Mumbai: attractive to Gulf-based funds |
Recent entrants include the $6 billion Dubai investment firm Istithmar, and two Bahrain-based investment houses – Arcapita and Gulf Finance House. Emaar MGF, a joint venture between Emaar Properties PJSC of Dubai and MGF Development of India, is planning a Rs60 billion ($1.5 billion) initial public offering slated for the booming Bombay Stock Exchange. Another regional investor trying to get closer to the action in emerging Asia is Global Investment House. The Kuwait-based investment company, which controls four global real estate funds managing a total of $400 million, recently made its first investment in India, picking up a parcel of land near Mumbai’s crowded airport – a region called Navi, or "New" Mumbai, for $50 million. It’s also on the lookout for land acquisitions across China.

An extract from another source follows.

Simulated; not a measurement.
{"formula": "Ba2SiO4", "space_group": "Pnma", "property": "vacancy", "of": {"defect": "Si vacancy", "charge": 0}, "method": {"name": "r²SCAN supercell, relaxed in a fixed cell", "program": "dft", "known_error": "In 25 pure metals the vacancy's energy was 0.3 eV from the measured one on average and up to 1.1 eV off, and five vacancies other than O's in compounds with a gap were 0.2 to 1.1 eV too low; no alloy or metallic compound was checked, and of magnetic compounds only two oxides, whose O vacancies were 0.3 and 0.9 eV too high."}, "notes": ["It is in a supercell of 112 atoms that repeats every 12.7 Å.", "In the compound the chemical potential of Si is at most its element's, and wherever it is lower, the vacancy costs less by as much.", "Only the neutral defect was calculated, though in a crystal with a gap a charged one may cost less.", "The remaining notes are on the crystal's structure and ground state.", "The gap in r²SCAN is typically 20 to 30% too narrow, by our tests."], "caution": "Some of these results are doubtful; see the notes after them.", "values": {"formation_energy_with_its_atom_put_in_its_element_eV": 12.41, "element_as": "Si (space group Fd-3m)", "change_of_net_moment_muB": 0.0}, "structure": {"cell": {"a": 7.521, "b": 5.802, "c": 10.257}, "sites": [["Ba", "4c", 0.0086, 0.25, 0.1943], ["Ba", "4c", 0.339, 0.25, 0.9155], ["Si", "4c", 0.272, 0.25, 0.5794], ["O", "4c", 0.1941, 0.25, 0.4291], ["O", "4c", 0.4885, 0.25, 0.584], ["O", "8d", 0.1928, 0.0189, 0.6498]], "relaxed_in": "r²SCAN", "starting_structure": "a guess, made by putting other elements into another crystal's structure, and relaxing or resizing it with learned potentials"}, "ground_state": {"method": "r²SCAN", "program": "dft", "energy_above_hull_meV_per_atom": 0, "magnetic_order": "none"}, "notes_on_the_results": {"notes": ["Those differ slightly, which adds to the error of any difference between the runs, and can by itself fail a check.", "With no atom moved, it would take 17.57 eV in a run without spin, and perhaps far less with spin.", "Relaxing moves the nearest atoms: 4 O by between 0.87 Å inwards and 0.42 Å outwards. That counts only the distance from the site, and the whole move is up to 1.43 Å. The distances that shorten by 0.4 Å or more, to under 3.6 Å, are 1 Ba–O from 3.11 to 2.64 Å, 1 Ba–O from 3.58 to 2.74 Å, 2 O–O from 2.68 to 1.45 Å and 1 Ba–O from 4.89 to 3.40 Å.", "The crystal's gap in r²SCAN is 5.40 eV, and the vacancy leaves 4.0 electrons in it, about 0.6 eV above the valence band, and 4.0 electrons in it, about 1.0 eV above the valence band, and 2.0 empty states in it, about 4.4 eV above the valence band.", "A learned potential (PET-OMat) gave DFT its first guess. It also pushed the atoms around this vacancy to look for other minima, and the lowest that it reached in that way led DFT to the form that counts. Such a search can miss a still lower one. Ten further starting structures for DFT had a new bond or two between the vacancy's anions, or one anion moved into the empty site. Those gave no clearly lower form. Also relaxed: the same site from a starting structure with bonded anions, 0.28 eV higher (its largest move is O's 1.00 Å, its shortest new contact is O–O at 1.50 Å and its highest filled level lies about 1.4 eV above the valence band); the same site from a starting structure with bonded anions, 0.65 eV higher (its largest move is O's 1.12 Å, its shortest new contact is O–O at 1.45 Å and its highest filled level lies about 1.1 eV above the valence band); the same site from the undistorted crystal, 0.70 eV higher (its largest move is O's 1.04 Å, its shortest new contact is O–O at 1.45 Å and its highest filled level lies about 1.3 eV above the valence band); the same site from a starting structure with bonded anions, 0.73 eV higher; the same site from a starting structure with an anion in the empty site, 0.96 eV higher.", "The remaining notes are on the crystal's structure and ground state.", "The crystal's relaxation began in space group P2_1/c with 28 atoms in the primitive cell, and ended within 0.03 Å of the higher symmetry of space group Pnma."]}, "run_times": {"this_property": ["The learned potential PET-OMat, relaxations of a supercell with a vacancy (111 atoms, 1 defect position): 82 s on 16 vCPUs (Intel Xeon).", "r²SCAN relaxation in a fixed cell, 15 runs (4 k-points): from 37 s (112 atoms, 5 steps) to 3.0 min (111 atoms, spin-polarised, 13 steps) on 16 vCPUs (AMD EPYC), summing to 23 min.", "r²SCAN single point, 26 runs: from 9 s (28 atoms, 48 k-points) to 1.8 min (111 atoms, 4 k-points, spin-polarised) on 16 vCPUs, summing to 22 min.", "r²SCAN single point (28 atoms, 16 k-points): 16 s on 4 vCPUs (AMD EPYC).", "r²SCAN single point (111 atoms, 4 k-points, spin-polarised): 3.7 min on 16 vCPUs (AMD EPYC).", "Together these used 13 vCPU-hours.", "Its runs, timed or not, include those on the perfect crystal, but not any shared ones behind its element's energy."]}}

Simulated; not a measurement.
{"formula": "MnS", "space_group": "Fm-3m", "property": "relaxed structure and ground state", "method": {"name": "revPBE+D3", "program": "dft", "in_general": "The crystal is relaxed with density functional theory in a plane-wave PAW code, using revPBE+D3, with spin. That is revPBE, a GGA functional, with the D3(BJ) correction for dispersion forces. DFT starts from a learned potential's guess (PET-MAD or PET-OMat) where that lies near the starting structure, and from the starting structure too where the guess goes far. A few collinear magnetic orders are tried wherever a moment survives, and the relaxation keeps the starting symmetry unless such an order lowers it. All this is at 0 K, for perfectly ordered crystals, without zero-point energy, spin–orbit coupling or a Hubbard U."}, "caution": "Some of these results are doubtful; see the notes after them.", "structure": {"cell": {"a": 5.025}, "sites": [["Mn", "4a", 0, 0, 0], ["S", "4b", 0.5, 0.5, 0.5]], "relaxed_in": "revPBE+D3", "starting_structure": "a measured one from the Crystallography Open Database", "before_relaxation": {"space_group": "Fm-3m", "cell": {"a": 5.224}, "sites": [["Mn", "4a", 0, 0, 0], ["S", "4b", 0.5, 0.5, 0.5]]}}, "values": {"volume_Å3_per_atom": 15.86, "density_g_per_cm3": 4.55, "formation_energy_eV_per_atom": -0.915, "band_gap_eV": 0.54, "least_direct_gap_eV": 0.96, "magnetic_order": "antiferromagnetic", "net_spin_moment_μB_per_formula_unit": 0.0, "largest_atomic_spin_moment_μB": 4.0}, "measured": ["Measured at an unlisted temperature: a = 5.224 Å (Wyckoff, Crystal Structures, volume 1, 1963; COD 9008675). The relaxed volume is 11.0% smaller."], "notes_on_the_results": {"notes": ["Relaxed MnS: space group Fm-3m, 2 atoms in the primitive cell, 15.86 Å³ per atom, 4.55 g/cm³", "Neighbours: Mn has 6 S at 2.51 Å [MnS₆ octahedron]. S has 6 Mn at 2.51 Å. The shortest Mn–Mn distance is 3.55 Å.", "DFT ends in this structure both from the starting structure and from a learned potential's guess.", "Formation energy: −0.915 eV per atom, from antiferromagnetic γ-Mn (space group I4/mmm, not its usual form) and orthorhombic S₈ (space group Fddd).", "D3's coefficients for Mn aren't steady in this crystal. As its lengths go from 85% to 102%, their change moves D3's energy by 443 meV per atom, by the program s-dftd3. In our tests of HSE06+D3, crystals in which it moved by over 8 meV per atom typically came out 2% larger in volume than in r²SCAN+rVV10, and others 3% smaller. So this cell and its energy may be false.", "Magnetism: antiferromagnetic, with no net moment. Spins are opposed in half of the Mn–Mn pairs at 3.55 Å and in all at 5.03 Å. The spins form alternating (111) layers, 2.9 Å apart. The pairs that S bridges at over 140° are Mn–S–Mn at 5.03 Å (180°), all opposed. The moments within atomic spheres, whose radii are about 0.4 of each atom's shortest bond and so grow with it, are Mn ±4.00 μB.", "This is the lowest state found from five collinear starts. On the structure relaxed from parallel spins, rougher runs with fewer k-points give the states these energies in meV per Mn, by the share of Mn–Mn pairs that are opposed: this order (half at 3.55 Å and all at 5.02 Å), −118; 2/3 at 3.55 Å and 1/3 at 5.02 Å, −40; 1/3 at 3.55 Å and 1/3 at 5.02 Å, −36; 2/3 at 3.55 Å and none at 5.02 Å, −17.7; parallel, 0. With each relaxed and with the full k-points, this state lies 122 meV per Mn below parallel spins. In the list, the states at −40, −36, −17.7 and 0 are metals.", "This order strains the crystal by up to 0.8%, which is averaged out in the structure above.", "Band gap (revPBE+D3): 0.54 eV, indirect. The least direct gap is 0.96 eV. That is in the zone of the magnetic cell, which is twice as large as the crystal's primitive cell and folds its bands."], "on_the_method": {"caveats": ["D3's coefficients for Mn aren't steady in this crystal. As its lengths go from 85% to 102%, their change moves D3's energy by 443 meV per atom, by the program s-dftd3. In our tests of HSE06+D3, crystals in which it moved by over 8 meV per atom typically came out 2% larger in volume than in r²SCAN+rVV10, and others 3% smaller. So this cell and its energy may be false.", "D3's coefficients change steeply with this crystal's size, which may have given it a false cell, energy, modulus or magnetic order."]}}, "run_times": {"this_calculation": ["revPBE+D3 single point, 9 runs (spin-polarised): from 1 s (2 atoms, 6×6×6 k-mesh) to 11 s (8 atoms, 432 k-points, light settings) on 4 vCPUs, summing to 44 s.", "revPBE+D3 relaxation, 5 runs (spin-polarised): from 14 s (2 atoms, 19×19×19 k-mesh, 6 steps) to 3.2 min (8 atoms, 288 k-points, 24 steps) on 4 vCPUs, summing to 5.0 min.", "revPBE+D3 single point with band energies, 2 runs (4 atoms, 784 k-points, spin-polarised): 5 s (bands at 8 k-points) and 7 s (bands at 213 k-points) on 4 vCPUs (AMD EPYC).", "s-dftd3, D3 dispersion energies at several volumes (2 atoms): 1 s on 4 vCPUs (AMD EPYC).", "Together these used 24 vCPU-minutes."]}}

Global Investment was careful to pick a good partner in both countries. China and India are hardly renowned for their transparency or adherence to often fungible market regulations, and new market entrants should pick their domestic ally with a generous dollop of care and thought.
When the Kuwait-based finance house recently bought the Navi Mumbai plot, its partner and adviser, Cushman & Wakefield, handled both the large and the small print, gaining the correct certifications from several regulatory bodies, including the finance ministry and the Industrial Development Corporation of Maharashtra, a unit of the Indian province overseeing the redevelopment of Navi Mumbai.
With Indian and Chinese central and provincial governments renowned for their ability to manufacture lashings of red tape before rolling foreign investors up in it, many ask whether it’s worth taking a punt on either property market. To any real estate professional – indeed any financier or entrepreneur – it’s a case of whether the reward sufficiently outweighs the risk.
In this case, the answer is probably yes – so long as the right partner is chosen. While the US and European markets (and to a large extent such markets as Japan, Korea, Hong Kong and Singapore) largely offer a rather nasty dual partnership of high rents and relatively low returns, Global Investment House, among others, expects returns in India and China to rise at an average clip of 20%-plus a year for many years to come.
"With India and China, we’re getting something that is worth one dollar today, and we will get out at two or three times that level in two or three years’ time," says a Gulf-based investor.
"Too many people in India are shying away from the market at the moment," he adds. "Two or three years down the line they will be wishing that they had made the investment – but they weren’t prepared to take the risk. To win here, you need to be ready to take on the risks. If you are prepared to do that in these markets, you get excellent value for your dollar."
Very different markets
China and India are different in every imaginable way – particularly when it comes to real estate. India splashes out a miserly 3.5% of its GDP on building out its infrastructure. Virtually nothing that New Delhi needs in order to construct a developed nation has yet been built – no toll roads or new airports, no special economic zones or the thousands of malls, commercial centres or residential compounds the country desperately needs to house its growing populace.
Greenfield real estate is where the action will be for foreign investors, and thus where investors from the Gulf region are headed. "India is such an underdeveloped market," says the Gulf-based investor. "There’s a huge need to create quality real estate, housing schemes and commercial space. The demand is certainly there."
China is completely different. Thanks to an infrastructure budget that regularly tops 20% of GDP, Beijing has managed to spend the past 20 years basically levelling and rebuilding the entire country. The result is that it has a vast array of complete or semi-complete buildings ripe for the picking.
To be sure, the economies have some common characteristics. In real estate and elsewhere, each boasts – if that is the right word – immensely opaque and bureaucratic institutions that make it hard to know when a deal has been agreed (even after the signing ceremony). Both are also very socialist-minded countries – China in word; India in agrarian deed – and are thus immensely protective of their land. In India more so even than China, gaining titles and deeds to a parcel of land can take years.
Yet as a further sign of the confidence that Gulf investors have in India and China as well as another emerging Asian nation, Vietnam, many are divesting capital away from so-called old world investments, and pumping into south and east Asia. Istithmar Hotels, a division of the UAE-based investor, plans to open eight new budget hotels across Indian cities over the next four years.
Global Investments is also reallocating its bundle of investments. Five years from now, its capital weighting will be split 60% Middle East and Asia (mostly India and China) and 40% old-world Europe and the US, reversing the current investment allocation. The Gulf Cooperation Council, a group of countries including, among others, Saudi Arabia, Bahrain, Qatar and Kuwait, doesn’t want to be behind the curve when focusing on these new markets.